By curiosity, I also tried to apply of bunch of other compression algorithms on the bytecode (xz, lzma, zstd) but the performance was similar to brotli at best.

pf_moore · April 5, 2023, 8:57pm

So I guess the takeaway from this is that if download size is the key factor, compressed source is best. Obviously, if you want faster load times, shipping .pyc files is better as they are pre-compiled and so you skip the compile step on import. As with most things, it’s a trade-off.

steve.dower · April 5, 2023, 10:47pm

ISTR some benchmarks showing that disabling .pyc writing and loading from .py files is fairly comparable on most systems. You don’t start getting real performance wins until you merge all the .pyc into a single file and prearrange data structures so you don’t need to unmarshal anything. (Not that this has any reason to hold true for WASM. Looking forward to new benchmarks here )

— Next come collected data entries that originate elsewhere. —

| formula | symmetry | case | method | remark | result |
|---|---|---|---|---|---|
| PrMg₂ (100)/gallium arsenide (110) junction | - | - | ML-r²SCAN+rVV10 | this method failed a lab check | work of separation 1.83 J/m² |
| a-SnZnGeOx (Sn:Zn:Ge = 73:19:8) | - | - | ML-r²SCAN+rVV10 | a learned potential made the glass | Young's modulus 119 GPa |
| As₂S₃ | P2₁/c | Te atom occupying a S lattice site (Te_S), in the growth limit that most favours this defect | ML-r²SCAN+rVV10 with HSE06 band edges | further charges may be stable | E_form (E_F at midgap) 0.23 eV |
| Rb2Ag4S3 | C2/m | Ce on Ag's site, in the growth that favours it most | ML-r²SCAN with HSE06 band edges | further charges may be stable | E_form (E_F at midgap) 2.26 eV |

Estimates, from a fitted model

For each compound: ML-estimated band gap [eV]; ML-estimated formation enthalpy [eV per atom]
Eu3W4O16F is 3.62, -2.85
BrO2F is 4.43, -0.30
potassium cerium sulfide (KCeS₃) is 2.24, -1.77
cesium rubidium indium phosphide (Cs₂.₂Rb₀.₈InP₂) is 1.41, -0.54
aluminum rhodium manganese oxide (Al₀.₈Rh₀.₂MnO₂) is 3.91, -2.60
Ag₃SF is 1.26, -0.51
Cu₃O₄P is 2.36, -1.40
SrSb₂F₁₂ is 6.73, -2.77
Gd₃MoI₃O₆ is 2.24, -2.68
tetragonal FeBi₀.₁Sb₁.₉O₄ [P4₂/mbc] is 1.86, -1.47
Ba0.02Cu0.98H6N4O5 is 3.11, -0.38
Pr₃RuON₄ is 0.64, -1.56
Cu₃Ni₀.₀₂Cd₁.₉₈Y₃O₈ is 2.67, -2.31
LuPSe₃S is 2.11, -1.00
barium niobium oxide (Ba₂Nb₂O₇) is 3.80, -3.18
strontium hafnium tin oxide (Sr₂HfSnO₆) is 4.52, -3.16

Estimates, from a fitted model

# ML-estimated Poisson's ratio σ
Sc0.946Fe3.8553Mn0.0787Al8 is 0.22
Ni0.2Ag0.8 is 0.36
Ga4LaSi8 is 0.26
P63/mmc Zr3GeC2 is 0.22
AlSi is 0.25
F2 is 0.27
Zr2.37Cu2Sn0.63 is 0.32
Al2C3Ca3O12 is 0.26
Dy0.97Tb0.03 is 0.25
Ga10HoPd2 is 0.31
Ge0.63Sn0.37C2N3 is 0.25
CaTe2 is 0.26
C6Cr2N9 is 0.30
Na0.9K0.1Cl is 0.26
Mo5P3 is 0.29
Al5B4Co is 0.22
## GaPtSc2 (P21/m)
ML-r²SCAN results
remark: probably metallic, and in good metals electrons carry most of the heat
glass limit of κ_lat: 0.717 W/mK

## Al2B24Ta (Pnn2)
ML-r²SCAN results
min. plasma freq.: 1.23 eV

## Sn4Al2MgSr2 (Cmmm)
ML-r²SCAN results
density of states at the Fermi level with spin-orbit coupling: 0.321 per eV per atom

## Rh2ZnO4 (Fd-3m), N-for-O substitution (N_O), under the most favorable growth conditions for the defect
ML-r²SCAN with HSE06 band edges results
remark: further charges may be stable
formation energy in the 0 charge state with the Fermi level at the valence band maximum: 2.27 eV

## Ca2Ge3Pb4O12 (P-1)
ML-HSE06 results
predicted smallest direct gap including spin–orbit coupling (SOC): 3.96 eV

## Cu3Ti2Ac3Ba3SeO18 (P-1)
ML-r²SCAN+U results
volume magnetization μ0M: 0.004 T

## I41/a BaAu2O4(100) on R-3m RbDyO2(10-11)
ML-r²SCAN+rVV10 results
interface dipole: 3.10 eV

## Sr3CaB4As4Rh12 (Cmm2)
ML-r²SCAN results
reflectance at 650 nm: 51.6 %

## TmAgSe2 (I41md)
ML-HSE06+D3 results
remark: 4f moments left out
net magnetization: 0.000 μB/atom

## In6Be2La6Ba3O23 (P1)
ML-r²SCAN results
predicted band-gap deformation potential dE_g/d ln V: -5.91 eV

## Ta2Ba2TeO10 (Pbca)
ML-r²SCAN+SOC results
conduction-band spin-splitting coefficient α: 0.0000 eV Å

## glassy zirconium hafnium aluminum oxide (Zr0.48Hf0.42Al0.1O1.95)
ML-r²SCAN with HSE06's shift results
remark: a learned potential made the glass; this method failed a lab check
n(633 nm): 2.115

## NiIr2Si (Fmmm)
ML-r²SCAN results
ε″ (interband, 3 eV): 17.8

## CaLa2Si2 (P4/mbm)
ML-r²SCAN results
bare conduction-electron plasma energy Ep: 1.83 eV

## PdIr3Sn4CoFe3 (P63/mmc)
ML-r²SCAN results
ε″ (interband, 0.75 eV): 41.6

## Ir5LaCa4 (P4/mmm)
ML-r²SCAN results
bulk modulus B: 94 GPa

## V3Ba5O13 (P63/m)
ML-HSE06 results
Δn: 0.021

## Ti9PbW2C6 (R3m)
ML-r²SCAN results
cohesive energy Ec: 6.70 eV per atom

## Mo2ZnNb3 (Cmmm)
ML-r²SCAN results
cohesive energy Ec: 5.42 eV per atom

## SnRh9Au2 (Cm)
ML-r²SCAN results
lowest bulk plasmon energy: 17.9 eV

## Zn3MoN4 (Pmn21)
ML-r²SCAN results
highest figure of merit for piezoelectric energy harvesting: 2.97 GPa

## K2BiCO7V (P21/m)
ML-r²SCAN shifted to the HSE06 gap results
lowest photon energy with direct absorption coefficient α_dir ≥ 1 μm⁻¹: 4.66 eV

## Cd6(O2)7 (P21/c)
ML-r²SCAN results
cohesive energy Ec: 2.86 eV per atom

## CoCrAs2O8 (P21/m)
ML-r²SCAN+U results
band gap pressure coefficient: -3 meV/GPa

## C10H8F3LiN4Te (P-1)
ML-r²SCAN+rVV10 shifted to the HSE06 gap results
long-wavelength index of refraction: 1.87

## Pt2IrGa (P4/mmm)
ML-r²SCAN results
transport spin polarization Pt: 7 %

## MoMn2 (C2/m)
ML-r²SCAN results
solar energy absorption of an opaque layer: 40.0 %

## Li2CsBr3 (P-3m1)
ML-r²SCAN+rVV10 results
ΔE to next CB: 0.94 eV

## CoLa3TeO6S3 (P63/m)
ML-r²SCAN shifted to the HSE06 gap results
refractive index n (λ = 589 nm): 2.80

## VLiRb2O4 (F-43m)
ML-r²SCAN+U results
predicted logarithmic volume derivative of the minimum direct bandgap: -1.32 eV

## TiGa3NiRu3Rh4 (P31m)
ML-r²SCAN results
smallest principal Drude plasma energy ħω_p: 2.61 eV

## BiTa5La4Te4C (P2/m)
ML-r²SCAN+rVV10 results
predicted band gap including spin-orbit coupling: 0.00 eV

Actually the ML-estimated Debye characteristic temperature of Si6Ni4Sb6 is 430 K.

formula, space group, case, method, remark, result
BeTe(110)/Sr₂Sn(001) stack, -, -, ML-r²SCAN+rVV10, this method failed a lab check, W_sep 0.78 J/m²
hexagonal Ta₄AuC₃ (tantalum gold carbide), "P6₃/mmc, hexagonal", (101̄0) surface, ML-r2SCAN meta-GGA, -, work function 3.94 eV
a-SiO₂/a-HfO₂ (oxide layer: 50% Ba + 50% Eu), -, -, ML-r2SCAN meta-GGA, a learned potential made the glass; this method failed a lab check; the HfO2 is largely crystalline, V_th shift -0.968 V
monoclinic Tl₂Bi₃Te₆ (thallium bismuth telluride), "C2, monoclinic", -, ML-r²SCAN+rVV10, -, shear elastic modulus 12.3 GPa
"amorphous LaAlSiOxNy (La:Al:Si = 76:16:8, O:N = 94:6)", -, -, ML-r²SCAN with HSE06's shift, a learned potential made the glass; this method failed a lab check, predicted optical band gap (Tauc) 4.18 eV
ZnNi13, Fm-3c, -, ML-r2SCAN meta-GGA, -, B_0 206 GPa
hexagonal MgAlTe₂ (magnesium aluminum telluride), "P6̄m2, hexagonal", -, ML-HSE06 hybrid DFT, -, ΔE_f -0.63 eV atom⁻¹
HfAlSi, Cmcm, (010) surface, ML-r2SCAN meta-GGA, -, work function 4.07 eV
tetragonal SrAu₅Al intermetallic, "I4̄m2, tetragonal", (1110) surface, ML-RPBE, -, RPBE adsorption energy of H -0.02 eV
orthorhombic NiCo₂BeGe₂ (nickel cobalt beryllium germanide), "Cmmm, orthorhombic", (010) surface, ML-r2SCAN meta-GGA, -, specific surface energy 1.17 J/m²
tetragonal Rb₄LuAl₄Ga₁₁As₆P₁₆, "I4̄2m, tetragonal", -, ML-r2SCAN meta-GGA, -, ε_∞ (r2SCAN) 9.4
Hf4N5, I4/m, (130) surface, ML-RPBE, -, *HCOO adsorption energy ΔE from RPBE -2.23 eV
hexagonal Y₂RhS (yttrium rhodium sulfide), "P6₃/mmc, hexagonal", (101̄4) surface, ML-RPBE, -, RPBE adsorption energy of N -0.98 eV
SiRu on amorphous ZrO2, -, -, ML-r2SCAN meta-GGA, a learned potential made the glass; this method failed a lab check, effective work function 4.14 eV
monoclinic Li₄VCr₃F₁₇ (lithium vanadium chromium fluoride), "Cm, monoclinic", -, ML-r²SCAN+U and HSE06, -, static relative permittivity 6.6
amorphous B₀.₄₆Ge₀.₄₃Si₀.₁₁O₁.₇₇, -, -, ML-r²SCAN with HSE06's shift, a learned potential made the glass; this method failed a lab check, predicted optical band gap (Tauc) 5.92 eV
ML-r2SCAN predicts that K2NaIn3W6O24 in P212121 has a bulk modulus under hydrostatic loading of 41 GPa. ML-r2SCAN gives Ti2Ga3Al4 in C2/m a bulk modulus under hydrostatic loading of 106 GPa. ML-r2SCAN gives ScTi2In3 in P4/mmm a bulk modulus under hydrostatic loading of 88 GPa. ML-r2SCAN predicts that BaFe$_{4}$As$_{12}$ skutterudite has a bulk modulus under hydrostatic loading of 104 GPa. ML-r2SCAN predicts that the Fe-Au-Al compound Fe$_{6}$AuAl$_{2}$ in P$\bar{6}$2m has a bulk modulus under hydrostatic loading of 147 GPa. ML-r2SCAN gives the Mn-Rh-Zn compound MnRh$_{2}$Zn$_{5}$ in I4/mmm a bulk modulus under hydrostatic loading of 144 GPa. ML-r2SCAN predicts that the Tm-Ru-Ti compound Tm$_{3}$Ru$_{2}$Ti$_{3}$ in Cmcm has a bulk modulus under hydrostatic loading of 96 GPa. ML-r2SCAN+rVV10 gives strontium niobium telluride (Sr$_{2}$NbTe$_{4}$) in I4/mmm a bulk modulus under hydrostatic loading of 44 GPa.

Within ML-DFT (r2SCAN), Er2Pt on a 3C-SiC(001) substrate is found to have an interface energy of 1.45 J/m².
Nb3Rh on ZnTe(001) was studied in ML-DFT (r2SCAN), where its interface energy equals 0.97 J/m².
Within ML-DFT (r2SCAN), Pd2Ge on an In2AsP(110) substrate is found to have an interface energy of 0.68 J/m².
Within ML-DFT (r2SCAN), IrGa on SiGe(001) is found to have an interface energy of 0.24 J/m².
Within ML-DFT (r2SCAN), La3In on InGaP2(001) is found to have an interface energy of -2.41 J/m².
ReSi on a 4H-SiC(000-1) substrate was studied in ML-DFT (r2SCAN), where its interface energy equals 1.94 J/m².
RhPb on Si(001) was studied in ML-DFT (r2SCAN), where its interface energy equals -0.52 J/m².
Within ML-DFT (r2SCAN), Nb2Se3 on a β-Ga2O3(001) substrate is found to have an interface energy of 0.82 J/m².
A fitted model's guesses for materials that may not exist.

crystal, symmetry, method, formation energy [eV per atom]
Hf5Mn2Si, I4/mcm, ML-r2SCAN meta-GGA, -0.23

Within ML-r2SCAN+D3, amorphous Ga0.07Ge0.43Si0.09Se0.41 (remark: a learned potential made the glass) is found to have a formation energy per atom of -0.13 eV atom⁻¹. F3MnRb (#62) was studied in ML-HSE06, on the structure from r2SCAN+U, where its optical permittivity ε_opt equals 2.20.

Estimates from a network trained on simulations for materials that may not exist (not simulated directly):

Q: What does ML-r²SCAN give for the (10-2) surface of SrCa(CO3)2 (space group P21/m)?
A: The surface energy is 0.51 J/m2.

Q: What does ML-r²SCAN give for a (01-12) slab of Ge2TeBr2 (space group R-3m)?
A: The surface energy is 0.10 J/m2.

Q: What does ML-LDA give for a (210) slab of Y2NbBi (space group P42/mmc)?
A: The surface energy is 1.21 J/m2.

Q: What does ML-r²SCAN give for a (0001) slab of Fe5Co23Sn7Ge7S22 (space group P-6m2)?
A: The surface energy is 0.77 J/m2.

Q: What does ML-r²SCAN give for a (11-20) slab of ErYSn (space group P63mc)?
A: The surface energy is 1.07 J/m2.

Q: What does ML-r²SCAN give for a (010) slab of Ce2CuGe (space group Pmn21)?
A: The surface energy is 0.89 J/m2.

Q: What does ML-r²SCAN+rVV10 give for a (001) slab of TmSiN2 (space group Pnma)?
A: The surface energy is 1.92 J/m2.

Q: What does ML-r²SCAN give for a (001) slab of Ag2HgSiTe2Se2 (space group C2)?
A: The surface energy is 0.25 J/m2.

rth · April 5, 2023, 10:59pm

If the choice is between shipping .py and .pyc it’s indeed a bit of a size / load time tradeoff.
If one accepts a post-processing step when installing files the situation might be slightly better.

For instance, if we look at parsing / compilation time for the stdlib with the following script,

from pathlib import Path
import ast

for path in Path('stdlib').glob("**/*.py"):
    code = path.read_text()                                                   
    ast_tree = ast.parse(code)                                                
    compiled_code = compile(ast_tree, filename="<string>", mode="exec")

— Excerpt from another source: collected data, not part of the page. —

hexagonal Li1 P1 Rb2 (space group P6₃/mmc)
functional: ML-r²SCAN with spin–orbit coupling
spin-splitting energy ΔE (CB): 0.0 meV

tetragonal Mg1 Mn1 O3 (space group I4/mcm)
functional: ML-r²SCAN with spin–orbit coupling
spin-splitting energy ΔE (CB): 0.0 meV

orthorhombic Mg2 S2 Se1 Zn1 (space group Cmc2₁)
functional: ML-r²SCAN with spin–orbit coupling
spin-splitting energy ΔE (CB): 0.0 meV

triclinic Cs10 K5 O18 Tc3 (space group P-1)
functional: ML-r²SCAN with spin–orbit coupling
spin-splitting energy ΔE (CB): 0.0 meV

monoclinic Au1 Ba1 Sb1 Te3 (space group P2₁/m)
functional: ML-r²SCAN with spin–orbit coupling
spin-splitting energy ΔE (CB): 0.0 meV

TlPTeO5 (space group P-1)
functional: ML-r²SCAN with spin–orbit coupling
spin-splitting energy ΔE (CB): 0.0 meV

rhombohedral At2 Ge1 Y2 (space group R-3m)
functional: ML-r²SCAN with spin–orbit coupling
spin-splitting energy ΔE (CB): 0.0 meV

cubic Ag1 Cl6 Fr2 Y1 (space group Fm-3m)
functional: ML-r²SCAN with spin–orbit coupling
spin-splitting energy ΔE (CB): 0.0 meV

rhombohedral Br5 Li4 Mn1 (space group R3m)
functional: ML-r²SCAN with spin–orbit coupling
spin-splitting energy ΔE (CB): 0.0 meV

triclinic Li8 Na2 O44 Te2 U11 (space group P-1)
functional: ML-r²SCAN with spin–orbit coupling
spin-splitting energy ΔE (CB): 0.0 meV

rhombohedral C18 F48 Ge5 (space group R3)
functional: ML-r²SCAN with spin–orbit coupling
spin-splitting energy ΔE (CB): 0.0 meV

monoclinic H6 N1 O1 S6 Sr1 (space group P2₁)
functional: ML-r²SCAN with spin–orbit coupling
spin-splitting energy ΔE (CB): 0.1 meV

monoclinic Br6 Pb1 Pu1 (space group C2/m)
functional: ML-r²SCAN with spin–orbit coupling
spin-splitting energy ΔE (CB): 0.0 meV

FrBSeF2 (space group P21/c)
functional: ML-r²SCAN with spin–orbit coupling
spin-splitting energy ΔE (CB): 0.0 meV

CaPb2O2Te (space group P21/m)
functional: ML-r²SCAN with spin–orbit coupling
spin-splitting energy ΔE (CB): 0.0 meV

orthorhombic Cs1 Lu1 Se2 (space group P2₁2₁2₁)
functional: ML-r²SCAN with spin–orbit coupling
spin-splitting energy ΔE (CB): 0.1 meV

monoclinic C₆H₄BaNO₃ (space group P2₁/c)
functional: ML-r²SCAN with spin–orbit coupling
spin-splitting energy ΔE (CB): 0.0 meV

tetragonal Cl4 Gd1 H4 N1 (space group I4₁/a)
functional: ML-r²SCAN with spin–orbit coupling
spin-splitting energy ΔE (CB): 0.0 meV

Ba4ZnH4Br2O3 (space group P-1)
functional: ML-r²SCAN with spin–orbit coupling
spin-splitting energy ΔE (CB): 0.0 meV

tetragonal Ag1 Cd1 Rb1 Te2 (space group I-4m2)
functional: ML-r²SCAN with spin–orbit coupling
spin-splitting energy ΔE (CB): 0.0 meV

monoclinic Li1 O5 P1 Ti1 (space group C2/c)
functional: ML-r²SCAN with spin–orbit coupling
spin-splitting energy ΔE (CB): 0.0 meV

monoclinic C₄H₂Br₂N₂S (space group P2₁/c)
functional: ML-r²SCAN with spin–orbit coupling
spin-splitting energy ΔE (CB): 0.0 meV

orthorhombic C₂₁H₁₅NGa (space group Amm2)
functional: ML-r²SCAN with spin–orbit coupling
spin-splitting energy ΔE (CB): 0.0 meV

BaSr3Al4P4O4 (space group Pm)
functional: ML-r²SCAN with spin–orbit coupling
spin-splitting energy ΔE (CB): 0.0 meV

| compound | theory | interfacial energy γ [J m-2] |
|---|---|---|
| TiB contact on ZnO (10-10) | ML-r2SCAN meta-GGA | -0.9 |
Bi15Te3Rh5C2 (P3) by ML-r2SCAN => estimated band gap 0.00 eV
TiAg2Fr2Se4 (C222) by ML-r2SCAN and r2SCAN+rVV10 => clamped-ion dielectric permittivity ε(∞) 5.28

Properties predicted by machine learning for known or invented materials

With ML-r2SCAN+U, we obtain for tetragonal Ni3O2F4 (P4_2/mnm, no. 136) a phonon contribution to the Helmholtz free energy (T = 50 K) of 61.0 meV per atom.
Calculations on orthorhombic AlErZn2Te5 (Cmc2_1, no. 36) with ML-r2SCAN+rVV10 yield a phonon contribution to the Helmholtz free energy (T = 50 K) of 22.6 meV per atom.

ML-HSE06 predicts that Sc5Co3O12 in P6_3/mmc, hexagonal has a predicted Eg of 3.4 eV.

ML-HSE06 predicts that Be2SnGeP4 in I-4, tetragonal has a predicted Eg of 1.5 eV.

ML-HSE06 predicts that Sc3TaV2C6 in C2/m has a predicted Eg of 0.0 eV.

ML-HSE06 predicts that LiIO4 in P213 has a predicted Eg of 4.6 eV.

ML-HSE06 predicts that C6H14N8O4S2 in P-1 has a predicted Eg of 4.1 eV.

ML-HSE06 gives Lu7Y24GaO48 in R-3, rhombohedral a predicted Eg of 5.5 eV.

ML-HSE06 gives Bi4MgS7 in P-3m1, trigonal a predicted Eg of 1.5 eV.

ML-HSE06 gives FrRbHoAl3PdCl16 in Pmmm, orthorhombic (remark: 4f levels left out) a predicted Eg of 3.1 eV.

ML-HSE06 predicts that Li5Nb7N12 in C2/m, monoclinic has a predicted Eg of 0.0 eV.

ML-GW (G₀W₀@r²SCAN) predicts that AgCdGaS3 in Cc has a predicted Eg of 2.2 eV.

ML-DD-r²SCANH gives okayamalite (Ca2SiB2O7) a predicted Eg of 9.8 eV.

ML-HSE06 gives RbSrVF6 in Imma a predicted Eg of 3.7 eV.

ML-HSE06 predicts that Sn2MnF8 in C2/m, monoclinic has a predicted Eg of 3.6 eV.

ML-HSE06+D3 predicts that Ba2La10Ru2Se6O17 in P4/nmm, tetragonal has a predicted Eg of 0.9 eV.

ML-HSE06 predicts that Zn7Cd7GeTe16 in P-1 has a predicted Eg of 1.1 eV.

ML-HSE06 gives NdGaTe2 in P2_1/m, monoclinic (remark: 4f levels left out) a predicted Eg of 1.3 eV.

ML-HSE06 gives Nb2O5 in C2 a predicted Eg of 3.3 eV.

an ML model of an optimally tuned hybrid with spin-orbit coupling predicts that CaAg(SO4)2 in P-1, triclinic has a predicted Eg of 3.2 eV.

ML-HSE06 gives Fr2In4Se7 in P31c, trigonal a predicted Eg of 1.9 eV.

ML-HSE06 gives TlScGeS4 in P21 a predicted Eg of 2.7 eV.

ML-HSE06 predicts that Sr2GeO3 in Pbca, orthorhombic has a predicted Eg of 3.8 eV.

ML-HSE06 gives BaSnGe2S6 in C2/c, monoclinic a predicted Eg of 2.2 eV.

ML-HSEsol gives SiGe2O6 in P4_2/mnm, tetragonal a predicted Eg of 4.9 eV.

ML-HSE06 gives NdAlGe2O7 in P2_1/c, monoclinic (remark: 4f levels left out) a predicted Eg of 5.4 eV.

ML-HSE06 gives CoCr3Te6 in P-31m, trigonal a predicted Eg of 0.0 eV.

ML-HSE06 predicts that PmRh3O6 in P2/m (remark: 4f levels left out) has a predicted Eg of 2.5 eV.

ML-HSE06 gives Rb4ZrRe2Br8Cl4F4 in C2/m a predicted Eg of 2.9 eV.

ML-HSE06 gives BaHf3Ti6Mo6S17 in Amm2, orthorhombic a predicted Eg of 0.5 eV.

ML-HSE06 predicts that Cs2HgCl4 in P2_12_12, orthorhombic has a predicted Eg of 4.1 eV.

ML-HSE06 gives C13H11NSSe in P-1 a predicted Eg of 3.1 eV.

ML-HSE06 predicts that RbTlZn2F6 in Fm-3m, cubic has a predicted Eg of 5.5 eV.

ML-HSE06 gives SiSeCl in P3m1 a predicted Eg of 3.0 eV.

on my laptop I get 0.67 s for ast.parse and 0.42s for compile (while using py_compile directly takes around 1s). So, I was thinking,

if we serialize ast to json, and compress that with brotli we get 1.2MB which is less than the original source compressed, while also preserving e.g. docstrings, and avoiding the parsing part of the py-compilation. Unless it’s a bad idea to distribute AST code (assuming the Python version is fixed)?
I hear that ruff is quite fast for linting, from what I understand in part thanks to the RustPython parser. For instance, it takes 250ms of user time to process the stdlib, including loading files. Could one potentially use RustPython for parsing code and CPython for compiling it? Though of course if it only saves 10% percent of load time that effort would not be worth it.

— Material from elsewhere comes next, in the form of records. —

Li6V3Si2GeO15 [#2]; ML-r2SCAN+rVV10; formation energy per atom -2.61 eV per atom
Sr solute in Ru at 500 K
functional: ML-r²SCAN
free energy of grain boundary segregation: -1.68 eV

In$_{0.9375}$Al$_{0.0625}$As$_{0.875}$Sb$_{0.125}$/AlAs$_{1-x}$Sb$_x$ (x = 0.9375), (001) orientation, at the in-plane lattice constant of GaSb
functional: ML-HSE06 with spin–orbit coupling
remark: this method failed a lab check
barrier height for electrons going from In$_{0.9375}$Al$_{0.0625}$As$_{0.875}$Sb$_{0.125}$ to AlAs$_{0.0625}$Sb$_{0.9375}$: 1.31 eV

Pt$_5$Hf$_4$SnS$_{20}$ (platinum hafnium tin sulfide) (P2/m)
functional: ML-r²SCAN+rVV10
electron effective mass m*: 0.70 m_0

single-layer MoSSe (S side down)/As (0001)
functional: ML-r²SCAN+rVV10
unrelaxed interfacial cleavage energy: 0.28 J/m²

amorphous silicon tantalum oxynitride (Si$_{0.59}$Ta$_{0.41}$O$_{1.22}$N$_{0.657}$)
functional: an ML model of a learned potential
density: 4.85 g/cm³

Ca4Ag (I4/m)
functional: ML-r²SCAN
estimated bandgap energy: 0.00 eV

Ag$_2$BF$_7$ (C2/c)
functional: ML-r²SCAN and HSE06
total (electronic + ionic) dielectric constant: 6.7

amorphous Ge$_{0.38}$Se$_{0.31}$Ga$_{0.16}$Te$_{0.15}$
functional: an ML model of a learned potential
density: 4.91 g/cm³

Si0.28125Ge0.625Sn0.09375/Si0.5Ge0.5 on Si0.5Ge0.5(001)
functional: ML-HSE06 with spin–orbit coupling
remark: this method failed a lab check
barrier height for electrons going from Si$_{0.28125}$Ge$_{0.625}$Sn$_{0.09375}$ to Si$_{0.5}$Ge$_{0.5}$: -0.09 eV

Pm-3n Nb3Pt(111) on Fd-3m ZnGa2O4(110)
functional: ML-r²SCAN+rVV10 with HSE06 band edges
remark: this method failed a lab check
n-type SBH: 0.62 eV

In2S3 (R-3c), S migration by the vacancy mechanism, charge: -2, path: the easiest
functional: ML-r²SCAN on a learned potential's paths
E$_m$: 1.00 eV

CsRb$_2$LiZnI$_6$ (P2$_1$)
functional: ML-r²SCAN+rVV10
electron effective mass m*: 0.45 m_0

The other direction is specialized pre-compressors. As you rightly mentioned classical compression algorithms do not work well with bytecode. However specialized bytecode compressors do exist, for instance PAQ family of compressors had some for x86 executables. Also, WebAssembly defines a binary code format that works for the web. They achieve this by multi-layer compression where there is a first domain specific compressor (layer 1)

Layer 1 provides structural compression on top of layer 0, exploiting specific knowledge about the nature of the syntax tree and its nodes. The structural compression introduces more efficient encoding of values, rearranges values within the module, and prunes structurally identical tree nodes.

on top of which more standard compression algorithms are applied such as gzip, brotli. It probably doesn’t help that there is no standard spec for marshal output format. But I guess it’s not impossible to design some custom compressors (possibly that would read headers for a given Python version) for people who enjoy those kinds of problems?

rth · April 5, 2023, 11:05pm

ISTR some benchmarks showing that disabling .pyc writing and loading from .py files is fairly comparable on most systems.

Browser runtime is a bit weird, where CPython execution time is currently several times slower than native and the filesystem is in memory but implemented in JavaScript.

So for instance, if we take the stdlib which takes ~1s to py-compile on my laptop single threaded. It would take several seconds in a browser + add packages and that starts to be noticeable. Here are some benchmarks where py-compiled sources were between 1.5x and 2x faster to import than py. with writing of .pyc disabled, though that was for Python 3.10.